Proving that a function is additive in a functional equation

I have the equation
$$h(x,k(y,z))=f(y,g(y,x)+t(y,z)), \tag{*}\label{equation}$$
where




  • $h,k,f,g,t$ are continuous real valued functions.


  • $h,f$ are strictly monotone in their second argument.

  • all functions are "sensitive" to each of the arguments - in some natural sense (if $x,y,z,$ are real numbers, just suppose that all functions are strictly monotone in each of their arguments).

  • $x,y,z$ are from some "well behaved" topological space (connected, ...) - you can assume that they are from some real connected interval.
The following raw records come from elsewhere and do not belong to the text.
First-principles data

TaPtSe3Te (Cm, No. 8), point defect Nb_Ta, with 16.7% niobium
functional: r2SCAN+D3(BJ)
density of states within about 0.4 eV of the Fermi energy: 0.470 states/eV per atom

Ti2PtSiGe (Pmc21, No. 26)
functional: HSE
density of states within about 0.4 eV of the Fermi energy: 0.416 states/eV per atom
polycrystalline shear modulus in the Voigt-Reuss-Hill approximation: 93.41 GPa
Young's modulus (Voigt–Reuss–Hill average): 238.3 GPa
maximum zone-centre phonon frequency ω_max of the modelled cell: 432.8 cm^-1
ΔH_mix relative to Ti2PtSi2 (P4/mbm) and Ti2PtGe2 (P4/mbm): -0.528 meV/atom
VRH Poisson's ratio: 0.275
SnO (Fm-3m) was studied in SCAN (remark: doubtful: it includes the strain energy of another functional's geometry), where its ΔE relative to Cmce (form 1) equals 467.8 meV atom⁻¹.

AgP₂VS₆ (P2/c) | HSE06+D3(BJ) (remark: not the ground state; doubtful) | calculated bandgap energy 1.38 eV
HfTi3Pd2 (P4mm), (110) surface, 6.6 Å film | HSE06 hybrid DFT | calculated bandgap energy 0.00 eV
ordered MgGa₀.₅In₁.₅O₄ (R3m) | LAK | calculated bandgap energy 2.32 eV
Sn₃AuBa (I4mm) | optB86b-vdW | calculated bandgap energy 0.00 eV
First-principles data

R-3c Ga2O3(01-12) grown on Fm-3m SrO(100) was studied in r²SCAN+rVV10, where its work of separation W_sep equals 2.34 J/m², its shortest film–substrate distance equals 2.03 angstrom and its interfacial dipole equals 2.98 eV.
Within r²SCAN+rVV10, Pm-3m NbIr3(100) grown on Fm-3m CdO(100) (remark: this method failed a lab check: work of separation) is found to have a work of separation W_sep of 2.40 J/m².
Within r²SCAN with HSE06 band edges, TiFe on Ge(001) (remark: this method failed its lab check) is found to have an Ec − EF at the interface of 0.38 eV and an EF − Ev at the interface of 0.27 eV.
Within r²SCAN+rVV10 with HSE06 band edges, the R-3c Ga2O3(01-12)/I-42d CuBS2(101) heterojunction is found to have a valence band lineup (film measured from the substrate) of -2.21 eV and a conduction band lineup (film measured from the substrate) of -0.31 eV.
Within r²SCAN+rVV10, Fm-3m BaF2(111) grown on P-6m2 WN(0001) (remark: this method missed its lab check) is found to have a film's through-thickness static dielectric constant κ of 7.40.
Within r²SCAN+rVV10 with HSE06 band edges, the P-3m1 HfS2(0001)/R-3m Bi2Te2S(0001) heterojunction is found to have a valence band lineup (film measured from the substrate) of -1.45 eV.
Within r²SCAN+rVV10, F-43m BN(110) grown on P-6m2 WN(0001) (remark: this method missed its lab check) is found to have an out-of-plane static permittivity of the film's bulk crystal of 6.94 and a bulk ε∞ of the film material along the surface normal of 4.47.
Within r²SCAN, Si(001) contacted by HfSi, with interfacial Bi is found to have an interfacial energy γ of 1.97 J/m².
Si(001) contacted by ReO3 was studied in r²SCAN, where its interfacial energy γ equals -3.36 J/m².
the 4H-SiC–amorphous Ta0.7Al0.3O2.2 interface was studied in r²SCAN (remark: a learned potential made the glass), where its insulator density equals 5.950 g cm⁻³ and its ion-clamped dielectric constant of the insulator equals 3.362.
Within r²SCAN+rVV10 with HSE06 band edges, HfSSe/WSe2 bilayer (remark: this method failed a lab check: barrier for holes) is found to have a valence band lineup (bottom layer measured from the top layer) of 0.929 eV.
ZnSe(001) contacted by Ir was studied in r²SCAN with HSE06 band edges (remark: this method failed a lab check: a barrier's change between two contacts on one III–V crystal; this method failed a lab check: a barrier's change between two nitrides or other such compounds on Si or Ge), where its Ec − EF at the interface equals 1.57 eV and its EF − Ev at the interface equals 0.72 eV.
the Cu(110)–single-layer ZrS2 interface was studied in r²SCAN+rVV10 with HSE06 band edges (remark: this method failed a lab check: a barrier's change between two contacts, against spectra), where its Ec − EF at the interface equals 0.334 eV and its EF − Ev at the interface equals 1.652 eV.
Within r²SCAN, AlP(001) contacted by YB2 is found to have an interfacial energy γ of 0.55 J/m².
Within r²SCAN+rVV10, Fm-3m Au(111) grown on C2 BaTi2O5(001) (remark: this method failed a lab check: work of separation) is found to have a work of separation W_sep of 0.45 J/m².
Within r²SCAN+rVV10 with HSE06 band edges, Cmcm La3TaO7(110) on Fm-3m Li2Te(111) is found to have a valence band lineup (film measured from the substrate) of -1.63 eV and a conduction band lineup (film measured from the substrate) of 0.38 eV.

Calculated properties

When NbV3O8 (space group P2/m) is calculated with PET-OMat-S (machine-learned potential) (remark: without LO-TO splitting), the ω_max(Γ) is 849 cm-1.
When Au3Ag4In2 (space group C2/m) is calculated with SevenNet-l3i5 (machine-learned potential) (remark: without LO-TO splitting), the ω_max(Γ) is 126 cm-1.
When NaBrF (space group I4/mmm) is calculated with SevenNet-0 (machine-learned potential) (remark: without LO-TO splitting), the ω_max(Γ) is 324 cm-1.
When Mn4Fe2PbSi (space group P-4m2) is calculated with SevenNet-l3i5 (machine-learned potential) (remark: doubtful: it relaxed to a cell whose proportions differ from the given one's by over 8%; without LO-TO splitting), the ω_max(Γ) is 379 cm-1.
We ran PET-MAD-S 1.6 (machine-learned potential) on HfTiP (space group P-62m) (remark: without LO-TO splitting) and found that its ω_max(Γ) is 410 cm-1.
We ran MACE-MPA-0 (machine-learned potential) on PbHgS2 (space group C2/m) (remark: without LO-TO splitting) and found that its ω_max(Γ) is 228 cm-1.
We ran SevenNet-l3i5 (machine-learned potential) on Mn4N3 (space group I4/mmm) (remark: without LO-TO splitting) and found that its ω_max(Γ) is 447 cm-1.
When Ti5Cd3 (space group Cmmm) is calculated with PBEsol (remark: without LO-TO splitting), the ω_max(Γ) is 245 cm-1.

BaLi2Na2P2 (space group R-3m, #166) was studied in DFT (PBEsol), where its mean electron mass equals 0.38 electron masses. Within r2SCAN meta-GGA, Zn4HgTe5 (space group I-4, #82) is found to have a mean electron mass of 0.09 electron masses. Within DFT-LDA, CdMgZn3STe4 (space group Cm) is found to have a mean electron mass of 0.09 electron masses. YTl2BiSe3S (space group Pm) was studied in r2SCAN meta-GGA, where its mean electron mass equals 0.22 electron masses.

Simulation summary

- gaseous Mo(O)H⁺, triplet, cation of: hydridooxomolybdenum: ωB97M-V//ωB97X-D3(BJ) (remark: the singlet is spin-contaminated, so the true gap may differ much) singlet–triplet electronic energy gap (ES − ET) 0.21 eV
- amorphous In-Ga mixed oxide with a molar In-to-Ga ratio of 2:1, In atom (bonded to 5 O; 3.98 Å from the defect) at an O vacancy holding two H (charge 0; as two H on metals; the missing O was bonded to 4 In; nearest metals In at 2.1 Å, In at 2.2 Å, In at 2.6 Å, In at 2.6 Å and In at 3.5 Å): r²SCAN (remark: not checked against measurements; a learned potential made the glass; with the core hole its sign may differ) initial-state In 1s core-level binding energy shift relative to the In average in the defect-free film 0.21 eV, initial-state contribution to the In 1s binding energy shift, referenced to the same atom with no defect present 0.28 eV
- W (Im-3m), Cl migration by the interstitial mechanism: r²SCAN+rVV10 on rescaled r²SCAN geometries (remark: not checked against measurements) 3D migration energy barrier Em without zero-point correction 0.18 eV, migration energy Em for three-dimensional diffusion including r2SCAN ZPE 0.16 eV
- CH3-terminated amorphous SiO2 (4.1 Si-CH3 nm⁻²), Cl atom (bonded to Zr; Cl-Zr 2.41 Å; one of 2 alike) of intact adsorbed ZrCl4, surface concentration Γ = 0.69 nm⁻²: r²SCAN on r²SCAN+rVV10 geometries (remark: one small patch, and a learned potential made the glass; at best metastable, as a reacted form is lower) Cl Bader charge (ground state) -0.64 e, Bader charge on Cl in the core-hole state, including the charge of the hole 0.06 e, core-hole-induced increase in the adsorbate's Bader electron count (overestimates CT) 0.09
- MoP (P-6m2): PBEsol on rescaled r²SCAN geometries (remark: not checked against measurements) bulk Sharvin conductance per unit area in the [1-210] direction at 300 K 0.628 ×10¹⁵ S/m²
- amorphous InGaZnO4 generated with a cooling rate of 270 K/ps, O atom (bonded to 2 In, 1 Ga and 1 Zn; 2.69 Å from the defect) at an O vacancy holding one H (charge -1; as H on metal; the missing O was bonded to 2 In and 1 Ga; nearest metals Ga at 1.6 Å, In at 2.1 Å, In at 2.7 Å, Ga at 3.5 Å and Ga at 3.6 Å): HSE06 on r²SCAN geometries (remark: such values missed their lab check; a learned potential made the glass; it may ionize in a larger cell; metals trap two of the electrons, and in HSE06 such forms are almost never as stable as charge +1) C_Q (e²qQ/h) of ¹⁷O 4.06 MHz
- aqueous oxidation of the Si-H bond of Si(OSiH3)3-H (a cluster model of silicon's native oxide) by peracetic acid, 3 more waters included explicitly, 1 mol dm⁻³ etchant, oxidation proceeds stepwise: LC-ωPBE-D3(BJ)/SMD//B3LYP-D4 (remark: this method missed its lab check; in ωB97M-V/SMD it lies below a neighboring minimum, so is no barrier from that side) ΔG‡(TS1) vs. separated reactants (Si–O formation + H transfer, 25 °C) 72.0 kJ mol⁻¹
- NbOI2-type monolayer of NbOI2 at the transition state of uniform polarization reversal, doped by two symmetric gates, carriers at 300 K, atoms held fixed: r²SCAN+rVV10 (remark: not checked against measurements) electronic free energy relative to its polar form with 10×10¹³ holes per cm² 13.01 meV per 8-atom cell, electronic free energy relative to its polar form with 3×10¹³ holes per cm² 11.76 meV per 8-atom cell, electronic free energy relative to its polar form with 1×10¹³ holes per cm² 11.38 meV per 8-atom cell, electronic free energy relative to its polar form with no carriers 11.19 meV per 8-atom cell, electronic free energy relative to its polar form with 1×10¹³ electrons per cm² 9.03 meV per 8-atom cell, electronic free energy relative to its polar form with 3×10¹³ electrons per cm² 4.81 meV per 8-atom cell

I want to show that $g$ is additive, in the sense that: $g(y,x)=g_{y}(y)+g_{x}(x)$ (and that $h$ and $f$ are strictly monotone transformations of an additive function).



The reason I think this is true is that in the right-hand side of \eqref{equation}, $x$ is only "tied to" $y$ not $z$, while on the left hand side it is "tied to" a function of both $y$ and $z$.



More specifically, by \eqref{equation} we have:




$$k(y,z)=h^{-1}(x,f(y,g(y,x)+t(y,z))) \tag{**}\label{equation_a}$$



(where $h^{-1}$ is the the inverse of $h$ on the second argument, that is: $h(a,h^{-1}(a,v))=v$).



So, the right-hand side of \eqref{equation_a} must be independent of $x$. Is there any option but that $g$ is additive? I do not know how to go about attacking this. What theorems/tools are available?